Found on the Beach
About Found on the Beach
Found on the Beach was inspired by a lifetime of exploring that magical transition zone where water meets land.
The next transition, from where I always stand, kneel or crawl, is unreachably far away, where the sky meets the water. While the water is beautiful to look at and mesmerizing at times, it is the stone underfoot that you can pick up, hold in your hand and put into your pocket.
Of course, the magical zone manifests more than stones. Every day, a walk along the shore line exposes new treasures and shiny baubbles, textures and trinkets.
Each item has taken on a new life in this place. A nail or bottle is no longer something man made.
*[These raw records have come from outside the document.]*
First-principles data

r2SCAN run on Zn₂CdSSe₂ (Cm, monoclinic) finished: formation enthalpy = -0.84 eV/atom
AM05 run on TiMoCN (Pmm2) (remark: doubtful: it includes the strain energy of another functional's geometry) finished: formation enthalpy = -0.61 eV/atom
MS-B86bl run on MgK₂GeS₄ (I4̄2m, tetragonal) finished: formation enthalpy = -1.05 eV/atom
optPBE-vdW run on Cu₂PdZn₃ intermetallic (P4/mmm, tetragonal) finished: formation enthalpy = -0.22 eV/atom
PET-OMAD-S (machine-learned potential) run on Ir₄Sb₄TeSe₃ (R3, rhombohedral) finished: formation enthalpy = -0.44 eV/atom
HSE06 run on HfPtPdCu (I-4m2) finished: formation enthalpy = -0.89 eV/atom
PET-OMat-S (machine-learned potential) run on Sc3Co2Ga (P4/mmm) finished: formation enthalpy = -0.46 eV/atom
r2SCAN+D3(BJ)-ATM run on PdRb₂F₃Cl (Amm2, orthorhombic) finished: formation enthalpy = -2.22 eV/atom
PBEsol run on Ru₂Cu₃ intermetallic (I4/mmm, tetragonal) finished: formation enthalpy = 0.30 eV/atom
vdW-DF2 run on scandium indium oxide Sc₆In₂O (Fm3̄m, cubic) finished: formation enthalpy = -0.91 eV/atom
HSE06 run on Mg₄AuCu₃ intermetallic (P4/mmm, tetragonal) (remark: doubtful: it includes the strain energy of another functional's geometry) finished: formation enthalpy = -0.23 eV/atom
RPA@r2SCAN run on silver boride AgB (P3̄m1, trigonal) finished: formation enthalpy = 0.45 eV/atom
rVV10 run on MoZrS₂Te₂ (P6̄m2, hexagonal) finished: formation enthalpy = -0.85 eV/atom
r2SCAN+D3(BJ) run on Mg2AgAlTe4 (I-42m) (remark: doubtful: it includes the strain energy of another functional's geometry) finished: formation enthalpy = -0.71 eV/atom
SOGGA run on lead ruthenium oxide PbRu₂O₆ (P3̄1m, trigonal) finished: formation enthalpy = -1.04 eV/atom
rev-vdW-DF2 run on MgLa₂ intermetallic (Cmcm, orthorhombic) finished: formation enthalpy = -0.07 eV/atom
Calculated properties

D019 Ti₃Sn
functional: DFT-r2SCAN
enthalpy of formation: -0.3 eV atom⁻¹

WHfN₂ in No. 187
functional: DFT-r2SCAN
enthalpy of formation: -1.0 eV atom⁻¹

rocksalt boron phosphide
functional: PBEsol+D3(BJ)
enthalpy of formation: 0.5 eV atom⁻¹
experiment: BP (F-43m): formation enthalpy = -115.5 kJ/mol (298 K, fluorine combustion calorimetry)

ordered Ti₀.₂₅Zr₀.₇₅N in No. 139
functional: MACE-MPA-0 (machine-learned potential)
enthalpy of formation: -1.7 eV atom⁻¹

ZrMoC2 in P-6m2
functional: DFT (LDA)
remark: doubtful: it includes the strain energy of another functional's geometry
enthalpy of formation: -0.5 eV atom⁻¹

ordered K₀.₅Na₁.₅O in No. 224
functional: SCAN
enthalpy of formation: -1.3 eV atom⁻¹

cubic Laves phase ZrMo₂
functional: DFT-PBE
enthalpy of formation: -0.1 eV atom⁻¹
experiment: formation enthalpy = -17.4 kJ/mol (powder, high-temperature direct synthesis calorimetry)

ordered Mg₀.₅Hg₀.₅S in No. 115
functional: RPBE+SOC
remark: doubtful: it includes the strain energy of another functional's geometry
enthalpy of formation: -0.6 eV atom⁻¹

ZrNbC₂ in No. 123, 1/1 superlattice
functional: DFT-PBEsol
enthalpy of formation: -0.8 eV atom⁻¹

HgBeS2 in R3m
functional: DFT-PBEsol
enthalpy of formation: -0.5 eV atom⁻¹

Ru₂Ti₃ in No. 139
functional: DFT-PBEsol
enthalpy of formation: -0.6 eV atom⁻¹

TiNbN₂ in No. 187
functional: PET-OMat-S (machine-learned potential)
enthalpy of formation: -1.3 eV atom⁻¹

Sc₃PtAu₂ in No. 164
functional: DFT-PBEsol
enthalpy of formation: -0.9 eV atom⁻¹

ordered Sc₀.₅In₀.₅N in No. 123
functional: PET-MAD-S 1.6 (machine-learned potential)
enthalpy of formation: -1.0 eV atom⁻¹

KScO₂ in No. 166
functional: DFT (LDA)
enthalpy of formation: -3.1 eV atom⁻¹

TiCoCu₂ in No. 99
functional: DFT-PBEsol
enthalpy of formation: -0.1 eV atom⁻¹

W3Ag in Pm-3m
functional: PBE+SOC
enthalpy of formation: 0.6 eV atom⁻¹

CaMg₂SbAs in No. 156, 3/3 superlattice
functional: DFT-PBEsol
enthalpy of formation: -0.8 eV atom⁻¹

MgGeO3 in R-3c
functional: PBE+D3(BJ)
remark: doubtful: it includes the strain energy of another functional's geometry
enthalpy of formation: -2.0 eV atom⁻¹
experiment: MgGeO3 (phase not stated): formation enthalpy = -1208.3 kJ/mol (298 K)

ordered Sr₀.₅Ca₀.₅Mg₂Sb₂ in No. 12
functional: AM05
enthalpy of formation: -0.7 eV atom⁻¹

HfTaC₂ in No. 123
functional: revPBE
enthalpy of formation: -0.8 eV atom⁻¹

Sr2ZnAs2 in I4/mmm
functional: WC
remark: doubtful: it includes the strain energy of another functional's geometry
enthalpy of formation: -0.8 eV atom⁻¹

breithauptite (nickel antimonide)
functional: DFT-PBE
enthalpy of formation: -0.3 eV atom⁻¹
experiment: formation enthalpy = -66.2 kJ/mol, or -0.343 eV/atom (γ)

Sr₂ZnN₂ in No. 139
functional: WC
remark: doubtful: it includes the strain energy of another functional's geometry
enthalpy of formation: -0.6 eV atom⁻¹

AgCuSn₂ in No. 156
functional: revPBE+D3(BJ)
remark: doubtful: it includes the strain energy of another functional's geometry
enthalpy of formation: 0.2 eV atom⁻¹

alpha-ThSi2-type calcium disilicide
functional: DFT-r2SCAN
enthalpy of formation: -0.4 eV atom⁻¹
experiment: CaSi2 (R-3m): formation enthalpy = -151 kJ/mol

Li₅Zr₂ in No. 166
functional: DFT-PBEsol
enthalpy of formation: 0.4 eV atom⁻¹

Ru2RhNi in P3m1
functional: DFT (LDA)
enthalpy of formation: 0.0 eV atom⁻¹

NbTiMo in No. 107
functional: SevenNet-l3i5 (machine-learned potential)
enthalpy of formation: -0.1 eV atom⁻¹

Ta₃VC₄ in No. 65
functional: SevenNet-l3i5 (machine-learned potential)
enthalpy of formation: -0.6 eV atom⁻¹

SrLa3Bi2 in Immm
functional: vdW-DF
remark: doubtful: it includes the strain energy of another functional's geometry
enthalpy of formation: -0.7 eV atom⁻¹

magnesium germanium arsenide (MgGeAs₂) in No. 156
functional: SCAN
enthalpy of formation: -0.2 eV atom⁻¹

Computed values

Task: estimate the DD-r2SCANH result for Cs2TlTaSe4 (No. 121).
Answer: theoretical energy band gap 3.97 eV

Task: estimate the DFT-PBEsol result for Mg4CdZnO6 (Pm).
Answer: compression modulus 96 GPa

Q: What does PET-OMat-S (machine-learned potential) give for NbV3Ni2 (No. 42)?
A: The lowest Γ-point phonon frequency excluding acoustic modes (imaginary reported as negative) is 136.1 1/cm.

Q: What does DFT-r2SCAN give for FePtMnNi5 (No. 123)?
A: The average volume per atom is 11.7 Å³/atom.

Q: What does PET-OMat-S (machine-learned potential) give for NbW2Au3 (P4/mmm)?
A: The formation energy is 0.27 eV per atom.

Task: estimate the HISS+SOC result for SrCaRhGa (R3m).
Answer: density of states N(E) averaged over approximately EF ± 0.2 eV 0.598 states/eV per atom and mean Fermi velocity ⟨vF⟩ 5.173 10⁵ m/s

Q: What does DFT-PBEsol give for CsInS2 (No. 140)?
A: The lowest Γ-point phonon frequency excluding acoustic modes (imaginary reported as negative) is 47.45 1/cm, the mean high-frequency relative permittivity is 4.856, the long-wavelength index of refraction (isotropic average) is 2.204 and the optical anisotropy Δn (ne − no) is 0.285.

Task: estimate the DFT (LDA) result for Zr6Ti4CuAg (No. 139) (remark: doubtful: it includes the strain energy of another functional's geometry).
Answer: alloy formation enthalpy from the P4/mmm parent compounds Zr3Ti2Ag and Zr3Ti2Cu 13.29 meV/atom

Task: estimate the SG4 result for TiMoC (No. 166).
Answer: density of states N(E) averaged over approximately EF ± 0.2 eV 0.841 states/eV per atom

Q: What does DFT-r2SCAN give for ordered Mg0.5Zn0.5Se (No. 115)?
A: The average volume per atom is 24.4 Å³/atom.

Task: estimate the TM result for Sc2CSb (No. 194) (using the Ti2CSb cell parameters).
Answer: density of states N(E) averaged over approximately EF ± 0.2 eV 0.232 states/eV per atom

Q: What does MACE-MPA-0 (machine-learned potential) give for Hf4NiSi (No. 97)?
A: The lowest Γ-point phonon frequency excluding acoustic modes (imaginary reported as negative) is 74.61 1/cm.

Task: estimate the SevenNet-0 (machine-learned potential) result for Sn2GeSi (Pmm2) (remark: doubtful: it relaxed to a cell whose proportions differ from the given one's by over 8%).
Answer: average volume per atom 28.3 Å³/atom

Task: estimate the DFT-PBEsol result for ordered Cs0.75Rb1.25S (No. 6).
Answer: static εr 10.0

Task: estimate the PET-OMAD-S (machine-learned potential) result for GaAl4N2As3 (No. 119).
Answer: lowest Γ-point phonon frequency excluding acoustic modes (imaginary reported as negative) 66.27 1/cm

Q: What does DFT-r2SCAN give for InAl2P2As (No. 156) (+4.5% (10-10) biaxial strain)?
A: The average volume per atom is 24.3 Å³/atom.

Task: estimate the HSE12 result for Ag2HgGeSe3Te (No. 8) (4 GPa).
Answer: average volume per atom 25.6 Å³/atom

Q: What does DFT-PBEsol give for ordered In0.75Al0.25P0.75As0.25 (No. 38) (+1.2% (010) biaxial strain) (remark: without LO-TO splitting)?
A: The ω_max(Γ) is 392 1/cm.

Q: What does DFT (LDA) give for V2Sn (No. 139) (9 GPa)?
A: The density of states N(E) averaged over approximately EF ± 0.2 eV is 0.685 states/eV per atom and the mean Fermi velocity ⟨vF⟩ is 3.194 10⁵ m/s.

Task: estimate the DFT-HSE06 result for Hf3MoCN3 (Pm-3m).
Answer: theoretical energy band gap 0.00 eV

Task: estimate the r2SCAN+rVV10 result for RhCo4 (No. 87).
Answer: theoretical energy band gap 0.00 eV

Q: What does DFT-HSE06 give for CdSbP (C2) (+1.5% uniaxial strain along [100], other dimensions held)?
A: The theoretical minimum direct energy gap is 1.349 eV, the elastic strain energy is 1.426 meV/atom and the stress along the uniaxial loading direction (positive for tension) is 1.126 GPa.

Q: What does DFT-r2SCAN give for BaIn2TeSe3 (C2) (-3% biaxial strain in the (100) plane)?
A: The average volume per atom is 32.3 Å³/atom.

Q: What does DFT-PBEsol give for Cu2GaBiO6 (No. 146)?
A: The average volume per atom is 10.8 Å³/atom.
Computed values

Within r2SCAN+rVV10, Zr on Ga's site in zinc-blende GaSb (space group F-43m) is found to have a nearest-neighbour Zr–Ga distance, charge state +1 of 2.86 Å, an off-centre displacement of the Zr atom at charge +1 of 2.45 Å, a nearest-neighbour Zr–Ga distance, charge state 0 of 2.81 Å and an off-centre displacement of the Zr atom at charge 0 of 2.45 Å.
DFT results

HSE06@PBE predicts that GeSi7 in P-4m2, tetragonal has a computed energy band gap of 1.1 eV.
HSE06@PBE gives lutetium orthotantalate (LuTaO4) in P2/c, monoclinic a computed energy band gap of 6.3 eV.
In experiments on AgCl (rock-salt, Fm-3m) at ambient pressure, the band gap is 3.2 eV (300 K, indirect). r²SCAN predicts that rock-salt AgCl in Fm-3m (at 4 GPa) has a computed energy band gap of 1.4 eV.
PET-OMAD-S (machine-learned potential) gives ZnPbSSe in P3m1, trigonal (at 2 gigapascals) a cell volume per atom of 26 Å^3/atom.
HSE gives Ti2CO2 in I-4m2, tetragonal (at 6 gigapascals) a computed smallest valence-to-conduction band gap at the same k-point of 1.634 eV.
PET-OMAD-S (machine-learned potential) predicts that V5HfCN5 in P3m1 has a cell volume per atom of 9 Å^3/atom.
As measured, CsPbBr3 (Pnma) at ambient pressure has a hole mass of 0.26 m_e (angle-resolved photoelectron spectroscopy). LDA gives cubic caesium lead bromide in Pm-3m, cubic (at 1.5 gigapascals) a hole effective mass (harmonic mean over directions) of 0.113 m_e.
In experiments on Zr2Al (I4/mcm), a = 6.854, c = 5.501 Å (powder, X-ray diffraction). In experiments on Zr2Al (phase not stated), the density is 5.654 g/cm³ (X-ray density). GGA-PBEsol predicts that Zr2Al in I4/mcm has a crystallographic density Dx of 5.694 g/cm3, a mean nearest-neighbour distance of 2.816 Å, a cell parameter a of 6.759 Å, a c-axis lattice parameter of 5.348 Å and a mean distance between the aluminum site and the 10 closest atoms of 2.852 Å.
LDA gives LiPdCu intermetallic in Imma, orthorhombic (in the LiAuCu lattice) a density of electronic states g(E) within roughly 0.2 eV on either side of the Fermi level of 0.329 states/eV per atom.
r²SCAN gives scandium orthotantalate (ScTaO4) in P-4m2, tetragonal a cell volume per atom of 11 Å^3/atom.
LDA predicts that palladium nickel germanide (PdNiGe2) in P21/m, monoclinic has a cell volume per atom of 14 Å^3/atom.
PET-OMat-S (machine-learned potential) predicts that aluminum telluride (Al7Te10) in R32, rhombohedral ((10-10) plane strained biaxially by -0.5%) has a strain energy Es of 0.214 meV atom⁻¹ and an avg. in-plane stress (+ = tension) of -0.209 GPa.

orthorhombic Ga3LaSrO7 (Cmm2)
functional: r²SCAN+U, at the ground state's structure
estimated depth of Ce³⁺'s 5d level below the conduction band: -0.35 eV

orthorhombic Ga3LaBaO7 (Cmm2)
functional: r²SCAN+U, at the ground state's structure
estimated depth of Ce³⁺'s 5d level below the conduction band: -0.45 eV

DFT results

MnO8Rh2S [#10] by OFR2 => density of states within about 0.4 eV of the Fermi level 0.362 states/eV per atom, spin polarisation near the Fermi level 8.92 %, largest spin moment on one atom 2.722 μB
C2GeSi4 [#160], (0001) in-plane biaxial strain of +1.5%, no out-of-plane cell relaxation by PBEsol => density of states within about 0.4 eV of the Fermi level 0.199 states/eV per atom, energy relative to the unstrained cell 3.752 meV/atom, mean in-plane stress, positive in tension 2.986 GPa
Ge3Ru6SiW2 [#107] by LDA => density of states within about 0.4 eV of the Fermi level 0.503 states/eV per atom
C2N5Nb4Ta3 [#160], external pressure of 4 GPa by r2SCAN => density of states within about 0.4 eV of the Fermi level 0.362 states/eV per atom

Computed values

Compound & System & Method & Remark & Segregation energy from a substitutional site in bulk TiSi2 (negative if bound) [eV] \\
\hline
S substitution for Ti at the (011) TB of C54 TiSi$_2$ & substituting on the most compressed Ti site, one solute atom per 1.13 nm², with a the shortest axis and c the longest & DFT (r2SCAN) & not checked against measurements & -0.18 \\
First-principles data

Calculations on Ru2ZrGe (Fm-3m) with r2SCAN meta-GGA yield a bulk elastic modulus of 223 GPa.

Calculations on CsSmS2 (P63/mmc) with r²SCAN+rVV10 yield a bulk elastic modulus of 46 GPa.

Calculations on Sc4GaPSe2 (P2/m) with r2SCAN meta-GGA yield a bulk elastic modulus of 83 GPa.

With r2SCAN meta-GGA, we obtain for Ta4Nb3Ru (P4/mmm) a bulk elastic modulus of 209 GPa.

Calculations on La2NiGeN (P21/m) with r2SCAN meta-GGA yield a bulk elastic modulus of 88 GPa.

With r2SCAN meta-GGA, we obtain for Rh7Sn (Fm-3m) a bulk elastic modulus of 252 GPa.

With r2SCAN meta-GGA, we obtain for K6Be4O(CO3)6 (R-3) a bulk elastic modulus of 31 GPa.

With r2SCAN meta-GGA, we obtain for NiPdPtAl (Pmmm) a bulk elastic modulus of 206 GPa.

Calculated properties

[HSE06] amorphous La2O3, Si on La's site, mean over sites (remark: this method failed its lab check; a learned potential made the glass; the carrier often lies away from the defect): (+/0) donor level above the valence band = 4.01 eV, (+/0) donor level below the conduction band = 0.76 eV, (0/-) acceptor level above the valence band = 4.14 eV, (0/-) acceptor level below the conduction band = 0.64 eV
[HSE06] a-Si0.3636N0.1818O0.4545, Ni replacing Si, ⟨…⟩ over sites (remark: this method failed its lab check in oxides; a learned potential made the glass; HSE06 spreads holes too much in silica): (0/-) acceptor level above the valence band = 1.01 eV, (0/-) acceptor level below the conduction band = 4.44 eV, (-/2-) double acceptor level above the valence band = 2.78 eV, (-/2-) double acceptor level below the conduction band = 2.67 eV
[r2SCAN] amorphous AlN, Ta on Al's site, mean over sites (remark: the same calculation in HSE06 failed its lab check in oxides; a learned potential made the glass): (2+/+) double donor level above the valence band = 1.52 eV, (+/0) donor level above the valence band = 1.95 eV, (0/-) acceptor level above the valence band = 2.63 eV, (2+/0) transition level above the valence band = 1.74 eV
[r2SCAN] a-Zr0.3333O0.6667, interstitial Fe, ⟨…⟩ over sites (remark: the same calculation in HSE06 failed its lab check; a learned potential made the glass): (4+/3+) transition level above the valence band = 0.28 eV, (3+/2+) triple donor level above the valence band = 1.43 eV, (2+/+) double donor level above the valence band = 2.65 eV, (+/0) donor level above the valence band = 3.48 eV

PET-OMat-S (machine-learned potential) gives ZnCd3Te4 in P-43m a formation energy of -0.46 eV atom⁻¹.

Computed values

We ran PBE0@PBE on HfGeO4 [I41/a] (at 20 GPa) and found that its calculated electronic band gap is 7.47 eV. When TaNbSe5 [Cm] is calculated with PBE, the cell volume per atom is 32.2 Å3/atom. In experiments on TlCl (CsCl type, Pm-3m), the longitudinal speed of sound is 2.271 km/s (298 K, Hill average from single-crystal constants, ultrasonic pulse) and the transverse speed of sound is 1.159 km/s (298 K, Hill average from single-crystal constants, ultrasonic pulse). In experiments on TlCl (Pm-3m), the Poisson's ratio is 0.33. In experiments on TlCl (cubic, Pm-3m), the Debye temperature is 126 K (single crystal). We ran PBEsol+SOC on TlCl [Fm-3m] and found that its νH is 0.356, its vL (polycrystal) is 2.312 km/s, its transverse sound velocity vt of the polycrystalline aggregate is 1.093 km/s and its θD from the mean sound velocity is 115.9 K. When Sc2TaNbO8 [P2] is calculated with MACE-MPA-0+D3(BJ) (machine-learned potential) (remark: without LO-TO splitting), the highest Γ-point phonon frequency is 806 cm^-1.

First-principles data

Ir3Au [R-3m] | SCAN | density of states within about 0.2 eV of the Fermi level: 0.877 states/eV per atom | mean Fermi velocity: 5.435 10⁵ m/s
Y2CoIr2Ni [C2/m] | HISS | density of states within about 0.2 eV of the Fermi level: 0.488 states/eV per atom
Fe2PdAl2B2 [Cmmm], -0.8% biaxial strain in the (001) plane | r2SCAN | density of states within about 0.2 eV of the Fermi level: 0.284 states/eV per atom | spin polarisation near the Fermi level: 10.49 % | largest spin moment on one atom: 1.521 μB
FePtGa2 intermetallic [#123], on the lattice of FeNiGa2 | PBEsol | density of states within about 0.2 eV of the Fermi level: 0.387 states/eV per atom | mean Fermi velocity: 3.539 10⁵ m/s | largest spin moment on one atom: 0.000 μB
NiAg8 intermetallic [#139], +6.75% shear strain between [001] and [100] | r2SCAN | density of states within about 0.2 eV of the Fermi level: 0.318 states/eV per atom | energy relative to the unstrained cell: 12.69 meV/atom | shear stress: 3.545 GPa
HfTiP (hafnium titanium phosphide) [#189], +1% uniaxial strain along [11-20] | rMS-RPBEl | density of states within about 0.2 eV of the Fermi level: 0.886 states/eV per atom | energy relative to the unstrained cell: 1.233 meV/atom | uniaxial stress, positive in tension: 2.321 GPa
TaCr4Al3 intermetallic [#123] | WC | density of states within about 0.2 eV of the Fermi level: 0.605 states/eV per atom | spin polarisation near the Fermi level: -15.80 % | largest spin moment on one atom: 2.514 μB
LaSm3N4 (lanthanum samarium nitride) [#221], -2.4% uniaxial strain along [110] | PBEsol (remark: doubtful: the average over energy may be far from the value at the Fermi level itself, and can even change the other way) | density of states within about 0.2 eV of the Fermi level: 2.465 states/eV per atom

At the DFT-LDA level, a Pb3SnSe4(100) slab (space group I4/mmm) (film thickness 15.2 Å) shows a calculated bandgap of 0.30 eV.
At the HSE06 hybrid DFT level, an Ag2PdF4(010) slab (space group P2_1/c) (film thickness 4.4 Å) shows a calculated minimum direct band gap of 3.090 eV.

Experiment gives NbB (Cmcm) a volume of 11.39 Å³/atom (diffraction). With GGA-PBEsol, we obtain for CrB-type NbB (space group Cmcm) a volume of 11.2 Å³ per atom.
With vdW-DF-cx, we obtain for Ba2Bi2Te5 (space group P-3m1) a volume of 37.4 Å³ per atom.
When Ag5SbS4 (Cmc21) is measured, the volume is 20.80 Å³/atom (diffraction). Calculations on Ag5SbS4 (space group No. 36) with r2SCAN+rVV10 yield a volume of 20.6 Å³ per atom.
Calculations on osmium trioxide (space group No. 227) with r²SCAN yield a volume of 16.0 Å³ per atom.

Calculated properties

We ran vdW-DF2 on Ba3PtN (space group Pm-3m, #221) and found that its density of states N(E) averaged over approximately E_F ± 0.2 eV is 0.581 states/eV per atom, its G_VRH is 17.24 GPa, its Hill-averaged Young's modulus is 44.45 GPa, its second-order elastic constant C11 is 69.82 GPa, its second-order elastic constant C12 is 17.88 GPa and its second-order elastic constant C44 is 13.03 GPa.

Computed values

In2Se, (001) film, about 9 Å thick, with Ag for the outermost In | DFT (r2SCAN) | computed energy band gap 0.00 eV
LaNi2BiSb (space group P4/nmm) | MS-PBEl (remark: doubtful: it includes the strain energy of another functional's geometry) | formation energy per atom -0.61 eV atom⁻¹
intermetallic V₈Pt (101) (space group I4/mmm, #139), 11.4-Å-thick slab | optB88-vdW (remark: doubtful: it includes the strain energy of another functional's geometry) | γ_surf 2.95 J/m2
Li₂VGeO₅ (space group P4/nmm, #129), point defect Pb_Ge, 1 out of 4 | DFT (r2SCAN) | unit cell dimension a 6.607 Å | c-axis length 4.607 Å | doped-site bond distance d_avg, averaged over the 4 nearest neighbours 2.405 Å | relative variation of the volume per atom 5.381 %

First-principles data

At the DFT-PBEsol level, CdCuOS (P4/nmm, no. 129) (ε_biax = +1.5% in the (100) plane, all other strains zero) shows a lowest optical phonon at the zone centre (negative if imaginary) of 25.94 cm⁻¹.

At the hybrid DFT (HSE06) level, SrCaTe₂ (P4/mmm, no. 123) shows a calculated band gap of 2.4 eV.

According to DFT-PBEsol, Ge₅Si₃ (Cm, no. 8) (-2% equibiaxial strain in (010)) (remark: without LO-TO splitting) has a top optical phonon of 419 cm⁻¹.

According to SevenNet-0 (machine-learned potential), CuHg₂InSe₄ (I4̄, no. 82) (+1% equibiaxial strain in (001)) (remark: without LO-TO splitting) has a top optical phonon of 186 cm⁻¹.

According to DFT (r2SCAN), HfNbRuZn (I4/mmm, no. 139) has a lattice constant a of 4.445 Å, a lattice constant c of 13.45 Å, a density of 10.94 g/cm³, a mean distance to the nearest neighbour of 2.768 Å, a shortest distance from Ru to its first shell of neighbours of 2.748 Å and a longest distance from Ru to its first shell of neighbours of 2.752 Å.

At the DFT-PBEsol level, Ga₄BAs₃Sb₂ (Cm, no. 8) shows a volume of 23 Å³ per atom.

The water’s interaction with the land has changed the object into something often unrecognizable.
The stone, once a chip or crystal, part of some bigger rock, has been caressed to the point that it is almost transparent, smoothed to the point that “rock”, with all of its rough connotations, just doesn’t apply.
I feel some guilt, picking up a piece of shell and putting it in my pocket. I know I have interrupted a pattern. I have changed its destiny to make it a star in my own small dramas. It was meant to be part of the beach, another grain of sand that will rub up against the next rock or shell, replacing itself as it gets smaller.
Maybe, one day, I will plan a visit to the beach in reverse. I will go to my shelves and drawers, fill my pockets with stones and bits, and scatter them into the incoming tide.